Setting Clearer Expectations: The Compass vs. Map Method

How can you give your team enough information to be successful without feeling micromanage-y?

A quick technique to help set your teams up for success: are you giving your team a compass or a map?

Managers often provide too little detail when setting expectations. This is the compass method. Let’s say you’re in Italy. You tell your team to head north. They may end up in Switzerland, Lichtenstein, or Austria. They might also keep travelling and end up in Germany, or somewhere in the Arctic Circle. The compass method is just a direction, without a lot of constraints.

Managers sometimes prefer this method of expectation setting because it feels less “micromanage-y.” A clear direction should be enough to get your team where they need to go, but it’s not specific enough to inhibit their own creativity. It also doesn’t tell them how to get there — whether it’s by air, road, or sea.

The map method provides more constraints. Here, I’d give my team a map and tell them “travel north from Rome, via Berlin, and stop in Denmark.” I’m telling them the direction, but I’m also giving important constraints: an intermediate waypoint, the minimum result I’m looking for (just over the border in Denmark) to the maximum result (leaving Denmark). There’s less room for interpretation in what to do, but it’s also less likely that the team doesn’t hit my expectation.

Using the map method is challenging: you need to know what your lower threshold is. Leaders and managers are routinely pretty crappy at this, because we often don’t have the time (or take the time) to clearly define what we want to see. “I’ll know it when I see it” or “it’s their job to figure it out” are not great ways of approaching clear expectation setting. If you don’t know what you want, how can you expect your team to deliver it?

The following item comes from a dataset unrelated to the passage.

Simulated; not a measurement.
{"formula": "RbCuZrSe3", "space_group": "Cmcm", "property": "the gap, split-off energies, and Rashba and valley splittings of an insulator", "method": {"name": "a study of the band edges with spin–orbit coupling, starting from the crystal as relaxed in r²SCAN+rVV10", "program": "dft", "settings": {"functional": "r2SCAN"}, "run_in": "r²SCAN with spin–orbit coupling", "as_run": ["The DFT code calculated the crystal again in r²SCAN with spin–orbit coupling, self-consistently and with no atom moved."], "in_general": "The DFT code finds the band edges self-consistently with spin–orbit coupling, on the ground state's structure. A Rashba or other linear coefficient is half the slope at which the spins' branches part, from where time reversal joins them. In r²SCAN, split-off energies lie typically 5% under the measurements in Carrier and Wei (arXiv:cond-mat/0403409). One giant Rashba splitting matches Sakano's photoemission (arXiv:1205.3005). The gaps are too narrow. The DFT code gives the levels and spins. Our own scripts take their differences and slopes, and take the crystal field out of a split-off energy by Hopfield's model."}, "notes": ["The DFT code calculated the crystal again in r²SCAN with spin–orbit coupling, self-consistently and with no atom moved.", "The crystal has an inversion, which with time reversal keeps every level twofold, so no band's spins are split."], "structure": {"cell": {"a": 3.891, "b": 15.067, "c": 10.187}, "sites": [["Rb", "4c", 0, 0.2543, 0.25], ["Cu", "4c", 0, 0.5346, 0.25], ["Zr", "4a", 0, 0, 0], ["Se", "4c", 0, 0.9374, 0.25], ["Se", "8f", 0, 0.3791, 0.5518]], "relaxed_in": "r²SCAN+rVV10", "starting_structure": "a calculated one from the Alexandria database"}, "values": {"band_gap_with_spin–orbit_coupling_in_r²SCAN_in_eV": 0.47, "split-off_energy_of_the_valence_edge_in_r²SCAN_in_eV": null, "spin_splitting_at_the_valence_edge_in_r²SCAN_in_meV": 0, "linear_coefficient_of_the_valence_edge's_spin_splitting_in_r²SCAN_in_eV_Å": 0, "share_of_Rashba's_pattern_in_the_valence_edge's_spins_in_r²SCAN_in_%": 0, "share_of_the_valence_edge's_spins_on_one_axis_in_r²SCAN_in_%": null, "overall_share_of_the_valence_edge's_spins_on_one_axis_in_r²SCAN_in_%": null, "split-off_energy_of_the_conduction_edge_in_r²SCAN_in_eV": null, "spin_splitting_at_the_conduction_edge_in_r²SCAN_in_meV": 0, "linear_coefficient_of_the_conduction_edge's_spin_splitting_in_r²SCAN_in_eV_Å": 0, "share_of_Rashba's_pattern_in_the_conduction_edge's_spins_in_r²SCAN_in_%": 0, "share_of_the_conduction_edge's_spins_on_one_axis_in_r²SCAN_in_%": null, "overall_share_of_the_conduction_edge's_spins_on_one_axis_in_r²SCAN_in_%": null, "valley_splitting_of_the_valence_edge_in_r²SCAN_in_meV": 0}, "notes_on_the_results": {"notes": ["Band gap with the coupling: 0.47 eV, direct, at Γ, against 0.49 eV without it.", "Without the coupling, neither edge is a threefold level that lies clear of the other bands, so no split-off energy is given."]}, "run_times": {"this_calculation": ["r²SCAN single point, 2 runs (12 atoms): 22 s (48 k-points) and 30 s (144 k-points) on 4 vCPUs (Intel Xeon).", "r²SCAN single point with band energies (12 atoms, 80 k-points, bands at 99 k-points): 20 s on 16 vCPUs (AMD EPYC).", "r²SCAN single point with band energies (12 atoms, 80 k-points, bands at 8 k-points): 15 s on 4 vCPUs (Intel Xeon).", "r²SCAN+SOC single point with band energies (12 atoms, 81 k-points, with a search for the band edges over many further k-points): 14 s on 16 vCPUs (AMD EPYC).", "Together these used 14 vCPU-minutes."]}}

0.1667, 0.069], ["C", 0.6667, 0.5, 0.069], ["C", 0.8333, 0.8333, 0.069], ["C", 0.6667, 1.0, 0.069], ["C", 0.8333, 0.3333, 0.069], ["C", 0.0, 0.6667, 0.069], ["C", 0.0, 0.1667, 0.069], ["Si", 0.1667, 0.5, 0.1106], ["Si", 0.3333, 0.8333, 0.1106], ["Si", 0.1667, 1.0, 0.1106], ["Si", 0.3333, 0.3333, 0.1106], ["Si", 0.5, 0.6667, 0.1106], ["Si", 0.5, 0.1667, 0.1106], ["Si", 0.6667, 0.5, 0.1106], ["Si", 0.8333, 0.8333, 0.1106], ["Si", 0.6667, 1.0, 0.1106], ["Si", 0.8333, 0.3333, 0.1106], ["Si", 0.0, 0.6667, 0.1106], ["Si", 0.0, 0.1667, 0.1106], ["C", 0.1667, 0.6667, 0.1244], ["C", 0.3333, 0.0, 0.1244], ["C", 0.1667, 0.1667, 0.1244], ["C", 0.3333, 0.5, 0.1244], ["C", 0.5, 0.8333, 0.1244], ["C", 0.5, 0.3333, 0.1244], ["C", 0.6667, 0.6667, 0.1244], ["C", 0.8333, 0.0, 0.1244], ["C", 0.6667, 0.1667, 0.1244], ["C", 0.8333, 0.5, 0.1244], ["C", 0.0, 0.8333, 0.1244], ["C", 0.0, 0.3333, 0.1244], ["Si", 0.1667, 0.6667, 0.1659], ["Si", 0.3333, 0.0, 0.1659], ["Si", 0.1667, 0.1667, 0.1659], ["Si", 0.3333, 0.5, 0.1659], ["Si", 0.5, 0.8333, 0.1659], ["Si", 0.5, 0.3333, 0.1659], ["Si", 0.6667, 0.6667, 0.1659], ["Si", 0.8333, 0.0, 0.1659], ["Si", 0.6667, 0.1667, 0.1659], ["Si", 0.8333, 0.5, 0.1659], ["Si", 0.0, 0.8333, 0.1659], ["Si", 0.0, 0.3333, 0.1659], ["C", 1.0, 0.5, 0.1796], ["C", 0.1667, 0.8333, 0.1796], ["C", 0.0, 0.0, 0.1796], ["C", 0.1667, 0.3333, 0.1796], ["C", 0.3333, 0.6667, 0.1796], ["C", 0.3333, 0.1667, 0.1796], ["C", 0.5, 0.5, 0.1796], ["C", 0.6667, 0.8333, 0.1796], ["C", 0.5, 1.0, 0.1796], ["C", 0.6667, 0.3333, 0.1796], ["C", 0.8333, 0.6667, 0.1796], ["C", 0.8333, 0.1667, 0.1796], ["Si", 1.0, 0.5, 0.2212], ["Si", 0.1667, 0.8333, 0.2212], ["Si", 0.0, 0.0, 0.2212], ["Si", 0.1667, 0.3333, 0.2212], ["Si", 0.3333, 0.6667, 0.2212], ["Si", 0.3333, 0.1667, 0.2212], ["Si", 0.5, 0.5, 0.2212], ["Si", 0.6667, 0.8333, 0.2212], ["Si", 0.5, 1.0, 0.2212], ["Si", 0.6667, 0.3333, 0.2212], ["Si", 0.8333, 0.6667, 0.2212], ["Si", 0.8333, 0.1667, 0.2212], ["C", 0.1667, 0.6667, 0.235], ["C", 0.3333, 0.0, 0.235], ["C", 0.1667, 0.1667, 0.235], ["C", 0.3333, 0.5, 0.235], ["C", 0.5, 0.8333, 0.235], ["C", 0.5, 0.3333, 0.235], ["C", 0.6667, 0.6667, 0.235], ["C", 0.8333, 0.0, 0.235], ["C", 0.6667, 0.1667, 0.235], ["C", 0.8333, 0.5, 0.235], ["C", 0.0, 0.8333, 0.235], ["C", 0.0, 0.3333, 0.235], ["H", 0.1667, 0.6667, 0.2585], ["H", 0.3333, 0.0, 0.2585], ["H", 0.1667, 0.1667, 0.2585], ["H", 0.3333, 0.5, 0.2585], ["H", 0.5, 0.8333, 0.2585], ["H", 0.5, 0.3333, 0.2585], ["H", 0.6667, 0.6667, 0.2585], ["H", 0.8333, 0.0, 0.2585], ["H", 0.6667, 0.1667, 0.2585], ["H", 0.8333, 0.5, 0.2585], ["H", 0.0, 0.8333, 0.2585], ["H", 0.0, 0.3333, 0.2585], ["O", 0.1867, 0.1451, 0.8791], ["Ta", 0.7964, 0.9975, 0.6709], ["O", 0.4305, 0.386, 0.848], ["Ta", 0.7971, 0.1409, 0.9241], ["O", 0.1251, 0.7617, 0.6915], ["O", 0.7463, 0.0319, 0.7653], ["O", 0.9732, 0.497, 0.8494], ["Ta", 0.9972, 0.6817, 0.7266], ["O", 0.4817, 0.9964, 0.6393], ["O", 0.3466, 0.1663, 0.9641], ["O", 0.6647, 0.907, 0.7052], ["O", 0.1293, 0.6359, 0.7434], ["O", 0.1491, 0.0053, 0.6842], ["O", 0.8384, 0.5367, 0.9149], ["Ta", 0.181, 0.1713, 0.6647], ["O", 0.6941, 0.9275, 0.8165], ["O", 0.4291, 0.7707, 0.7523], ["O", 0.0119, 0.8447, 0.9164], ["Ta", 0.2547, 0.7153, 0.7779], ["O", 0.6043, 0.1993, 0.7528], ["O", 0.1881, 0.3414, 0.9643], ["O", 0.1784, 0.4131, 0.8527], ["O", 0.9064, 0.3015, 0.9028], ["Sc", 0.0656, 0.4754, 0.8846], ["O", 0.4036, 0.5133, 0.7394], ["O", 0.5715, 0.1171, 0.8149], ["Sc", 0.6261, 0.0624, 0.7251], ["O", 0.0004, 0.5185, 0.9633], ["O", 0.3889, 0.7086, 0.6933], ["O", 0.8542, 0.6896, 0.9634], ["O", 0.9865, 0.4792, 0.6379], ["O", 0.7649, 0.7033, 0.8119], ["O", 0.7405, 0.4535, 0.8123], ["O", 0.1336, 0.6597, 0.9082], ["O", 0.8658, 0.6414, 0.6918], ["O", 0.1623, 0.468, 0.6851], ["O", 0.3269, 0.9704, 0.86], ["O", 0.489, 0.0055, 0.9647], ["Sc", 0.3304, 0.8412, 0.6712], ["O", 0.9962, 0.1536, 0.6801], ["O", 0.6412, 0.3018, 0.9633], ["O", 0.8645, 0.8729, 0.6819], ["O", 0.8418, 0.9971, 0.9127], ["Sc", 0.9339, 0.6436, 0.8318], ["O", 0.9599, 0.9666, 0.7874], ["O", 0.5264, 0.3941, 0.7837], ["O", 0.6125, 0.0922, 0.9151], ["O", 0.4421, 0.4752, 0.9045], ["Ta", 0.5972, 0.5104, 0.822], ["Ta", 0.3698, 0.9817, 0.8194], ["O", 0.8389, 0.1553, 0.6376], ["Ta", 0.9987, 0.8145, 0.6668], ["Ta", 0.7032, 0.3764, 0.7711], ["O", 0.3213, 0.1706, 0.6372], ["Ta", 0.5306, 0.7148, 0.7236], ["O", 0.2178, 0.5017, 0.7863], ["O", 0.3113, 0.0121, 0.9153], ["O", 0.6833, 0.8665, 0.6394], ["O", 0.8462, 0.6809, 0.6377], ["Ta", 0.7663, 0.8543, 0.787], ["O", 0.3507, 0.7929, 0.8158], ["O", 0.2589, 0.0691, 0.8126], ["Sc", 0.0336, 0.4228, 0.8145], ["O", 0.0143, 0.9975, 0.6365], ["O", 0.9882, 0.9893, 0.9649], ["O", 0.3364, 0.6438, 0.9624], ["O", 0.8451, 0.3248, 0.7843], ["O", 0.6023, 0.3421, 0.6927], ["O", 0.4613, 0.0075, 0.6974], ["O", 0.6935, 0.8385, 0.9638], ["O", 0.5459, 0.3054, 0.9097], ["O", 0.7049, 0.5521, 0.8612], ["Sc", 0.9782, 0.335, 0.6658], ["O", 0.1557, 0.831, 0.6381], ["O", 0.1662, 0.3315, 0.6374], ["O", 0.154, 0.8134, 0.9646], ["O", 0.042, 0.8177, 0.8579], ["O", 0.8197, 0.5265, 0.7464], ["Ta", 0.3455, 0.5297, 0.6699], ["O", 0.683, 0.7495, 0.7515], ["Ta", 0.7472, 0.1197, 0.802], ["Ta", 0.4793, 0.1445, 0.9378], ["O", 0.6997, 0.6883, 0.9162], ["O", 0.4807, 0.5788, 0.8051], ["O", 0.5426, 0.6001, 0.6913], ["O", 0.0365, 0.8474, 0.7442], ["O", 0.3324, 0.6591, 0.6388], ["Ta", 0.0197, 0.6709, 0.9373], ["O", 0.9131, 0.2079, 0.824], ["O", 0.8357, 0.1705, 0.9644], ["O", 0.1988, 0.4156, 0.9085], ["O", 0.4875, 0.505, 0.6389], ["O", 0.0666, 0.6347, 0.8003], ["Ta", 0.35, 0.4325, 0.7752], ["O", 0.2839, 0.9099, 0.7764], ["O", 0.4879, 0.4925, 0.9638], ["O", 0.662, 0.3474, 0.6378], ["Sc", 0.6599, 0.5086, 0.6697], ["Ta", 0.8443, 0.8527, 0.9375], ["Ta", 0.2832, 0.3513, 0.8751], ["O", 0.7577, 0.1682, 0.689], ["Ta", 0.3334, 0.4888, 0.9418], ["O", 0.312, 0.3363, 0.6845], ["Ta", 0.6613, 0.5067, 0.901], ["Sc", 0.1608, 0.0248, 0.7737], ["O", 0.2294, 0.2379, 0.769], ["Ta", 0.1724, 0.9585, 0.8842], ["Sc", 0.5823, 0.1841, 0.6692]]}, "definitions": "The barrier for holes is the channel's valence edge less the insulator's, and that for electrons is the insulator's conduction edge less the channel's. By our own rule, the glass's valence edge passes over one filled level for every 20 anions, which in oxides usually puts it 0.2 to 0.7 eV under the highest, and with nitrogen can put it further. Its conduction edge passes over up to as many empty levels that are spread over fewer than ten atoms.", "run_times": ["r²SCAN and HSE06 on the channel's crystal (8 atoms): 8 s on 16 vCPUs (Intel Xeon).", "melt, quench and vibrations of the glass with PET-MAD, 6 runs (96 atoms): 1,505 to 1,688 s each on 4 vCPUs (AMD EPYC).", "r²SCAN relaxation of the glass in the DFT code, 6 runs (96 atoms): 323 to 549 s each on 16 vCPUs (Intel Xeon).", "levels of the glass in the DFT code, once with HSE06 and twice with dielectric-dependent PBE0, 6 runs (96 atoms): 288 to 812 s each on 16 vCPUs (Intel Xeon).", "melt and quench of the insulator on the channel with PET-MAD, 10 runs (276 atoms): 730 to 1,356 s each on 16 vCPUs (AMD EPYC, Intel Xeon).", "r²SCAN relaxation of the stack in the DFT code, 10 runs (372 atoms): 285 to 826 s each on 16 vCPUs (AMD EPYC, Intel Xeon)."]}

Real life map vs. compass example

Scenario: your team of engineers works closely with a product manager and the customer success team on big launches.

Compass: “If the project scope changes, the whole project team needs to be informed.”

Map: “If there are material changes to the UI or UX because of technical constraints, the whole project team needs to be informed before those changes are deployed — including PMs and customer success. It’s not enough to just mention them in your PR. We need to discuss it in Slack, and have these discussions as early as possible in case we need to change something.”

You know your team the best. Setting a direction, like in the compass example, might be enough for your team. But don’t count on it: I’ve spent hundreds of hours coaching engineering leaders, and even for very senior teams, people often need more direction than we think they do. Specifically, the key piece of information that helps teams succeed is “what’s not enough.” We get this in the map method, by sharing the minimum result, or by sharing an anti-pattern that may cause the team to think they’re doing fine (i.e. sharing the UX changes in a GitHub PR) but that actually misses the expectation that you have (sharing UX changes early and in Slack so everyone can see them, including non-engineering team members).

Remember that your team can’t read your mind.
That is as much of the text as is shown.